**Exercise goal:**
Below this sentence is a listing; return exactly its lines from the one with "NH3I in R-3m" to the one with "orthorhombic Li2NiO2 /", both kept, and nothing more.

**Input:**
——————

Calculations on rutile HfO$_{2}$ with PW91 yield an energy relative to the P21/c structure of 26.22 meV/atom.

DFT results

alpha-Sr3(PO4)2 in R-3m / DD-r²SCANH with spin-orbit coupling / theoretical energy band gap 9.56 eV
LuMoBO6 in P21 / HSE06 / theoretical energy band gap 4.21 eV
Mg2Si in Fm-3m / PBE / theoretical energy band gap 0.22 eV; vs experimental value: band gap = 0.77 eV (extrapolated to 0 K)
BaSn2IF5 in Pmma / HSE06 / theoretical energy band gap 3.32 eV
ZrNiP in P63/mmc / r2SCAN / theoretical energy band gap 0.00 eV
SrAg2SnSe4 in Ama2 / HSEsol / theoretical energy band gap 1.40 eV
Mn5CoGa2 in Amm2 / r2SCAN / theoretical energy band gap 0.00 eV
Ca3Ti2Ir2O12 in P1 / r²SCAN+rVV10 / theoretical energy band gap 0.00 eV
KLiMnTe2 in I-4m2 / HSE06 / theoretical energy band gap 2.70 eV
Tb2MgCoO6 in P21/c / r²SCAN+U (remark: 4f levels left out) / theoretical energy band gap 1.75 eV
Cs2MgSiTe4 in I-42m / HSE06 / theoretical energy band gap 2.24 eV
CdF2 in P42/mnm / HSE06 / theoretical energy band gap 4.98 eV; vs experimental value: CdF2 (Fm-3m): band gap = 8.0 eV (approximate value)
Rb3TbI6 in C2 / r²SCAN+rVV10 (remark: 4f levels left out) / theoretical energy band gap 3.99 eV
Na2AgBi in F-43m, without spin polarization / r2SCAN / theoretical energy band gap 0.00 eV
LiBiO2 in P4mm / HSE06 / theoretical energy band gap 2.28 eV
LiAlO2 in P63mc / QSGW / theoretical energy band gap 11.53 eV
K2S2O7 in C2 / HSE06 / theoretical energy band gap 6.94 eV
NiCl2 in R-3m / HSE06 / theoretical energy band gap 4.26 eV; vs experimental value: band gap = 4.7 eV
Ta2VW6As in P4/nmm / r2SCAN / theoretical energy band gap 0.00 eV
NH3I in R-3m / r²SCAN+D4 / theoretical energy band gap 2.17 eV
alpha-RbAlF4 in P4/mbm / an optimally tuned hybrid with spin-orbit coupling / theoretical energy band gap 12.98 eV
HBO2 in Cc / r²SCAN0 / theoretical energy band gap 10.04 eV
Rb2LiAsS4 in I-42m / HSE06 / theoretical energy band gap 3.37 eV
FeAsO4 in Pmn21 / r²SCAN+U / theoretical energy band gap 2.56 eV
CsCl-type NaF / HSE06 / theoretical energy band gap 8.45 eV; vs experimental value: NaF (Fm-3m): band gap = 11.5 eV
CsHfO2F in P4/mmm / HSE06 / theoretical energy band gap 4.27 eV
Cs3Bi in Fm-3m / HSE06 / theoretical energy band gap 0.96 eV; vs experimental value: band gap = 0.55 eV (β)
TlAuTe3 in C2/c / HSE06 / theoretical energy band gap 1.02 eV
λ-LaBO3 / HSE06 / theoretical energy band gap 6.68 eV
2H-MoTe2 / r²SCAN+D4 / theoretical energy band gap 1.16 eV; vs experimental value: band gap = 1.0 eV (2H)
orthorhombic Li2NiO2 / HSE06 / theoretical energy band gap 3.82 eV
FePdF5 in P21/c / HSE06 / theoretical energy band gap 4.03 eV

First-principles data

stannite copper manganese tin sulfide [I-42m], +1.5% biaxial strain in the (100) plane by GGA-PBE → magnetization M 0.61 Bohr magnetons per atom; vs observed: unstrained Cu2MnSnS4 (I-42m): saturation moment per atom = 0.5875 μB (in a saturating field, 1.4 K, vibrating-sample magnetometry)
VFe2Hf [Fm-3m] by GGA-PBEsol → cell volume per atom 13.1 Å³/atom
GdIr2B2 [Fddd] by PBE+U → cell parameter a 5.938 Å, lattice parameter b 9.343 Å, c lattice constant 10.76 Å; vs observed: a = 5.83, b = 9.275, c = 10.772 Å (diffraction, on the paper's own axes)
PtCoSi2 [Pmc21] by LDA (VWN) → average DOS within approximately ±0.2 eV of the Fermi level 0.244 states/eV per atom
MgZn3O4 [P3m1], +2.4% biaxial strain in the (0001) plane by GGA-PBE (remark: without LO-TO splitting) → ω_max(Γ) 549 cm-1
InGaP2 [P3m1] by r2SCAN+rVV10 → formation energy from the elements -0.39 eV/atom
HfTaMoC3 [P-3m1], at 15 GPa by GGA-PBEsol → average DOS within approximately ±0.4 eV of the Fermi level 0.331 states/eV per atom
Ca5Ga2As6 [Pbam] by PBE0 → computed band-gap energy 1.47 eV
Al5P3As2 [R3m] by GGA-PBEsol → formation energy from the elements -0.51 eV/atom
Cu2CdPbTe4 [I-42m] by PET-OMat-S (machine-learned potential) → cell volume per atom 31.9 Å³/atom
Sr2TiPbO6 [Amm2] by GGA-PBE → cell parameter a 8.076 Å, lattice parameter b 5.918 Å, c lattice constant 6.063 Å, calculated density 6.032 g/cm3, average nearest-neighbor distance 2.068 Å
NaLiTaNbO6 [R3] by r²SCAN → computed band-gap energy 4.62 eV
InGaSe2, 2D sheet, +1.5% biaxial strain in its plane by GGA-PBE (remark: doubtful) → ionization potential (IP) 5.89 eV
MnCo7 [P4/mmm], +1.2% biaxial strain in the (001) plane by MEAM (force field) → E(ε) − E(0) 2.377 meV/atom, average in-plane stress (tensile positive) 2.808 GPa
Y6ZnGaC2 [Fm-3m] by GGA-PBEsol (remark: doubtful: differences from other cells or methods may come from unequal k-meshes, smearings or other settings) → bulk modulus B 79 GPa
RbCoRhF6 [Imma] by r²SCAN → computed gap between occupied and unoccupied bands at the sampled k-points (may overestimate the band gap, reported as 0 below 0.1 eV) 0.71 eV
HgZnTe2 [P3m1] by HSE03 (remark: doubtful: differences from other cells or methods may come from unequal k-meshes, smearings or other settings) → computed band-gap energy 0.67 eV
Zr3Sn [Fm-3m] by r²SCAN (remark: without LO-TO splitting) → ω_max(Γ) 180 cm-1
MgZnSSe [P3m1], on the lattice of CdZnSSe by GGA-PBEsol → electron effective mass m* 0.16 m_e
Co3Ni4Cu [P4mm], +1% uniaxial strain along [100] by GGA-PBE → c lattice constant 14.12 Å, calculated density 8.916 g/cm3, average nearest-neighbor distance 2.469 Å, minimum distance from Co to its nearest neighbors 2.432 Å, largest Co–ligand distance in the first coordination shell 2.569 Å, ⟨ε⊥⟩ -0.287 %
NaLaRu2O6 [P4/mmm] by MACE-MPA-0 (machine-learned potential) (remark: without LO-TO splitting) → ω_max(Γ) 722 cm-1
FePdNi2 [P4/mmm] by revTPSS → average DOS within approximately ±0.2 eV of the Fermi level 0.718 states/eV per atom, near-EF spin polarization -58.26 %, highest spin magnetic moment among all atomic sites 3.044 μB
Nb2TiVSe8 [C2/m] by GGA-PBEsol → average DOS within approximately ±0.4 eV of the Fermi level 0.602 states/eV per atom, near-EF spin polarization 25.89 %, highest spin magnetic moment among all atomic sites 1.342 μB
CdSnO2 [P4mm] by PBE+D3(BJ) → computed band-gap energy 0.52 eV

——————

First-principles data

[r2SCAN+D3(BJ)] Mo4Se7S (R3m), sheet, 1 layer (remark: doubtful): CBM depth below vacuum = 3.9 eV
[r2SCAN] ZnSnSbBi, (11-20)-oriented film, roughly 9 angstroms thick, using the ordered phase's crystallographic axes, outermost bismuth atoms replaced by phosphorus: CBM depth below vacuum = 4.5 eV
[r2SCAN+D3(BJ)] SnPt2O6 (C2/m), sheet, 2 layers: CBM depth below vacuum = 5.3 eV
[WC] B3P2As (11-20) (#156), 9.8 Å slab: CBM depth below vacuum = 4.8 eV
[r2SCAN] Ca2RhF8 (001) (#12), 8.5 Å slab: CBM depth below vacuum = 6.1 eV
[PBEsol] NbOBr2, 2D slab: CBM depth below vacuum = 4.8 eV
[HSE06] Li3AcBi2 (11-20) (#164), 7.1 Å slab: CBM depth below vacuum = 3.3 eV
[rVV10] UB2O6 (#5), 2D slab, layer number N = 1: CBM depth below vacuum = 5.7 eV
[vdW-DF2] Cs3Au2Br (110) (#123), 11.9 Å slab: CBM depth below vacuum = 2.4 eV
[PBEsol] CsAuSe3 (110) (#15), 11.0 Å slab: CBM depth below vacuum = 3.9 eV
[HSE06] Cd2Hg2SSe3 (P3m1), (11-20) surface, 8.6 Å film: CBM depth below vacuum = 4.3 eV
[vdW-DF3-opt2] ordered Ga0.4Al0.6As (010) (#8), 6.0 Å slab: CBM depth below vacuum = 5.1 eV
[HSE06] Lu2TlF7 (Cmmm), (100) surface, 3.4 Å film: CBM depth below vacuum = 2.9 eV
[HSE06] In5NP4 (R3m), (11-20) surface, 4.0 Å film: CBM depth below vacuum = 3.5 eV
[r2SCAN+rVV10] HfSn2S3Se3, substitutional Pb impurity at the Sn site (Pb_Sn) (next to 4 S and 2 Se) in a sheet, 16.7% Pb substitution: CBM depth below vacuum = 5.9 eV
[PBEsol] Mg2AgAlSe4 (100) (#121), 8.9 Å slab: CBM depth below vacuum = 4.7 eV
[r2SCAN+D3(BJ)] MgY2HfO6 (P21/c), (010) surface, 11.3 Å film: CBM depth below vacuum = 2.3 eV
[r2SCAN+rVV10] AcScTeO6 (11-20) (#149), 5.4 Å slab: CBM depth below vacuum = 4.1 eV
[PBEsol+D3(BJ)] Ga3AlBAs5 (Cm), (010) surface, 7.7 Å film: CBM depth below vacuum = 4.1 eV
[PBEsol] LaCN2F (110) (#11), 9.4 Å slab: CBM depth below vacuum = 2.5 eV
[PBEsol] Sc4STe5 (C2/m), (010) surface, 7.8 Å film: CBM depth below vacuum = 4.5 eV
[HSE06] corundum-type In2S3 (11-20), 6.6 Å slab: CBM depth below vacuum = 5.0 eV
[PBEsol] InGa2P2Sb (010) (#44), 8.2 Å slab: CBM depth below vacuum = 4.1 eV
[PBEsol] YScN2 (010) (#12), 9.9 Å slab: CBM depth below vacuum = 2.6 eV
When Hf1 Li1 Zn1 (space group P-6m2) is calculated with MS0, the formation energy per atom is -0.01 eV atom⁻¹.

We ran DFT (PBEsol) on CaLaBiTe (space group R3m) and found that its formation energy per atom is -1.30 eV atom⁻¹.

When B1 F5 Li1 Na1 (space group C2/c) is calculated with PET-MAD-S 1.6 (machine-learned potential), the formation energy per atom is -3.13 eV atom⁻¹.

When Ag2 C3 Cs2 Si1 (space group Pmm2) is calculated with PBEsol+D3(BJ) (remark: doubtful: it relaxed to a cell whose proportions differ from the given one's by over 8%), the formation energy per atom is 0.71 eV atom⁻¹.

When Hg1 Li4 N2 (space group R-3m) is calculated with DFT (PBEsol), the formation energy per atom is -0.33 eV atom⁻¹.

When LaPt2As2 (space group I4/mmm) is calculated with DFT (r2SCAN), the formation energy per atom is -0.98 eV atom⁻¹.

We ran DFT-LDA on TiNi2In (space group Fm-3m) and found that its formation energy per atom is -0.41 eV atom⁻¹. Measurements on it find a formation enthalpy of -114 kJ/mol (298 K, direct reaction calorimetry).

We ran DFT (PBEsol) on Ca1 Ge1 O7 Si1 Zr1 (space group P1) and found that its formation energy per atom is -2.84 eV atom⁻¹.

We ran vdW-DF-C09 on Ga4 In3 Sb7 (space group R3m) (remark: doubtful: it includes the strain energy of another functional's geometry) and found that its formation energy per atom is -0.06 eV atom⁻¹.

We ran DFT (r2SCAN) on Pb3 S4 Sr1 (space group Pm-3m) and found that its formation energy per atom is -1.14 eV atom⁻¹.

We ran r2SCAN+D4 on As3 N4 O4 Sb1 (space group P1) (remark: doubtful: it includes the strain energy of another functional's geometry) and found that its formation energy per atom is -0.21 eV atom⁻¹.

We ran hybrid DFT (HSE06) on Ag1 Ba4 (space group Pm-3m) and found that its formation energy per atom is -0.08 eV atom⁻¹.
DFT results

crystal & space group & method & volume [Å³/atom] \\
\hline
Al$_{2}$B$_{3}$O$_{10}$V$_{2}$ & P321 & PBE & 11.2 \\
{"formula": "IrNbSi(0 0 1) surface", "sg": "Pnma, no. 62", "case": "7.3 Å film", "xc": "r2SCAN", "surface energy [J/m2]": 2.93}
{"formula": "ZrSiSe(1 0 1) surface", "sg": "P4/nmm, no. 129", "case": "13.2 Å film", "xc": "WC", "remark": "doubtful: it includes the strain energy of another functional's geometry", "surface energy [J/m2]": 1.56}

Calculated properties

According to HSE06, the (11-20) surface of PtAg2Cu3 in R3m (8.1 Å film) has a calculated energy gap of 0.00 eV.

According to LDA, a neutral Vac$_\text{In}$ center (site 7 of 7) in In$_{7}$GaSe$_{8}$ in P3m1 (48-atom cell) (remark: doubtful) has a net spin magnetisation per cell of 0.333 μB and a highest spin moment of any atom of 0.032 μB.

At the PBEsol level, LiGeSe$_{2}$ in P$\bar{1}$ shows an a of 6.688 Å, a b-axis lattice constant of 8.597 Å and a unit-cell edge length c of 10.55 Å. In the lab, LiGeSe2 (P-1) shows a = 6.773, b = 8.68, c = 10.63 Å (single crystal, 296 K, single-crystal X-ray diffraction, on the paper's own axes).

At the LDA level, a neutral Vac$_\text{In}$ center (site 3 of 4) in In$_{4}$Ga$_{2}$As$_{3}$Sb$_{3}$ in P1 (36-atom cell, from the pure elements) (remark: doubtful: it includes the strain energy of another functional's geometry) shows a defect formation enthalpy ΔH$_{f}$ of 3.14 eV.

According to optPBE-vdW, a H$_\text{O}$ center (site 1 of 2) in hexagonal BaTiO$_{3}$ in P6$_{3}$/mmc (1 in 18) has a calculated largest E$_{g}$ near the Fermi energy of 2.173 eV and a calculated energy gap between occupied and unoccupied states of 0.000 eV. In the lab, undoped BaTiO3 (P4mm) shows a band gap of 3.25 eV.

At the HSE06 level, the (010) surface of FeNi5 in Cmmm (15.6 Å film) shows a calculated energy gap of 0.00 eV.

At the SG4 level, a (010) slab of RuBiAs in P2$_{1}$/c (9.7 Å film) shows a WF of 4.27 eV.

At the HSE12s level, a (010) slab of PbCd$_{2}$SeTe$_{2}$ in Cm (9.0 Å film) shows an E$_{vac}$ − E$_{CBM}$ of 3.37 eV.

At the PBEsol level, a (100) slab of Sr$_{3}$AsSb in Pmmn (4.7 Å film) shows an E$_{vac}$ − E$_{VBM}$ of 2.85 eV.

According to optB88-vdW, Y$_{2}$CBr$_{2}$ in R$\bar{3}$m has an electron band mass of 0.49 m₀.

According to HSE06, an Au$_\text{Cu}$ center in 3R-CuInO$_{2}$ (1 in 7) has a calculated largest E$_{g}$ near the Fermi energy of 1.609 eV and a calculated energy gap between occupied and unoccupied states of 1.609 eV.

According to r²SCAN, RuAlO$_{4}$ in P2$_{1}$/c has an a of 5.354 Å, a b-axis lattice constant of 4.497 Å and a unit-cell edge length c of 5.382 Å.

——————

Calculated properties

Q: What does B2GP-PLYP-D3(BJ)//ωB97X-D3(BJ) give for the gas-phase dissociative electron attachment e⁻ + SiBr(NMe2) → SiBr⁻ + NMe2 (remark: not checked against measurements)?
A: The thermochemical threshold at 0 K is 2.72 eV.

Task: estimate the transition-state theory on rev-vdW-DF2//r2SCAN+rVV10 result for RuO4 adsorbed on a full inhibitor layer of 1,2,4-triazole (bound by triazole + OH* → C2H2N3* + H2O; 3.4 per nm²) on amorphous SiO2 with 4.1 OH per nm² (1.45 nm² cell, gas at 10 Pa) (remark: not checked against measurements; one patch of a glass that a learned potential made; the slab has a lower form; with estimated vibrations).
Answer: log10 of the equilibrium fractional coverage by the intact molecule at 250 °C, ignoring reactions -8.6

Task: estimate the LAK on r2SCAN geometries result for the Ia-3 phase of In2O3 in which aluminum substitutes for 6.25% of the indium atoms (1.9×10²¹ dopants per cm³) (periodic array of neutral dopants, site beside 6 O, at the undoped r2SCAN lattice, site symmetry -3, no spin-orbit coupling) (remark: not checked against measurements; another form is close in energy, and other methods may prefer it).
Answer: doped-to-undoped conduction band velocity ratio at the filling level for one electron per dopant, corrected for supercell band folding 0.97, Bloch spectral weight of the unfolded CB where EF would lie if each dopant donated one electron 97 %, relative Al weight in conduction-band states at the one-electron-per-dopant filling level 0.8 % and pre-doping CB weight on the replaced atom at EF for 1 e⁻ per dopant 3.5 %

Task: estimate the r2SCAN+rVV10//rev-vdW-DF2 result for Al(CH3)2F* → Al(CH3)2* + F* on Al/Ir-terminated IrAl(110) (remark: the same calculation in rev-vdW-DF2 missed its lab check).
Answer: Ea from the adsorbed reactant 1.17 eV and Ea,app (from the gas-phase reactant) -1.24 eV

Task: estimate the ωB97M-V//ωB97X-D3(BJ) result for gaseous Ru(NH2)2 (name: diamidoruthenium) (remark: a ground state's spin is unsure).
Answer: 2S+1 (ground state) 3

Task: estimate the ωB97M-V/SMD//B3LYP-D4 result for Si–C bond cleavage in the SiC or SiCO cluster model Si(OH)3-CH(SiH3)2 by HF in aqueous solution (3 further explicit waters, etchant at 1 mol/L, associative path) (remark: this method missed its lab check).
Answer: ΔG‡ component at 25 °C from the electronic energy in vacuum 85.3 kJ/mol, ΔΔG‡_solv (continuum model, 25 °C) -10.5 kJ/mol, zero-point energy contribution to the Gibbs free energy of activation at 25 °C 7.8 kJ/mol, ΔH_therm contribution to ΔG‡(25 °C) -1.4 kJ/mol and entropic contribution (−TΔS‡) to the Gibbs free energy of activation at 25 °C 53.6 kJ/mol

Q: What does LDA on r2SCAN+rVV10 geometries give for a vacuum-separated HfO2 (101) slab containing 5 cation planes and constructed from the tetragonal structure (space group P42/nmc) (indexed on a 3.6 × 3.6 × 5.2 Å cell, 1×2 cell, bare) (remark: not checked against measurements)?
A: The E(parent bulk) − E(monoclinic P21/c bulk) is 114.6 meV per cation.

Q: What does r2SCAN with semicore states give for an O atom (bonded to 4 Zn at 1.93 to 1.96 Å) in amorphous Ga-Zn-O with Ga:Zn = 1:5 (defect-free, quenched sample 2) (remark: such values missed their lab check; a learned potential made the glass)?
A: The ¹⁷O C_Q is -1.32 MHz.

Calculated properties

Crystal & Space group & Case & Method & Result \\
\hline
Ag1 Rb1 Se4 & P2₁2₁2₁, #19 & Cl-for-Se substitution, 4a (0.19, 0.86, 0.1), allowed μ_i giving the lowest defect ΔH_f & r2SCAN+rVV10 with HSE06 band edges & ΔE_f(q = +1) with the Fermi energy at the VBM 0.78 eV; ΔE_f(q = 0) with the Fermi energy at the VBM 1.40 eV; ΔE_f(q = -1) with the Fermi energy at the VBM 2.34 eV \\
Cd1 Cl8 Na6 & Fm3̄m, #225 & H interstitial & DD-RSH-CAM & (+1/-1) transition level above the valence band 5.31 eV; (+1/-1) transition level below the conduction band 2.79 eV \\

——————

**Your response:**
NH3I in R-3m / r²SCAN+D4 / theoretical energy band gap 2.17 eV
alpha-RbAlF4 in P4/mbm / an optimally tuned hybrid with spin-orbit coupling / theoretical energy band gap 12.98 eV
HBO2 in Cc / r²SCAN0 / theoretical energy band gap 10.04 eV
Rb2LiAsS4 in I-42m / HSE06 / theoretical energy band gap 3.37 eV
FeAsO4 in Pmn21 / r²SCAN+U / theoretical energy band gap 2.56 eV
CsCl-type NaF / HSE06 / theoretical energy band gap 8.45 eV; vs experimental value: NaF (Fm-3m): band gap = 11.5 eV
CsHfO2F in P4/mmm / HSE06 / theoretical energy band gap 4.27 eV
Cs3Bi in Fm-3m / HSE06 / theoretical energy band gap 0.96 eV; vs experimental value: band gap = 0.55 eV (β)
TlAuTe3 in C2/c / HSE06 / theoretical energy band gap 1.02 eV
λ-LaBO3 / HSE06 / theoretical energy band gap 6.68 eV
2H-MoTe2 / r²SCAN+D4 / theoretical energy band gap 1.16 eV; vs experimental value: band gap = 1.0 eV (2H)
orthorhombic Li2NiO2 / HSE06 / theoretical energy band gap 3.82 eV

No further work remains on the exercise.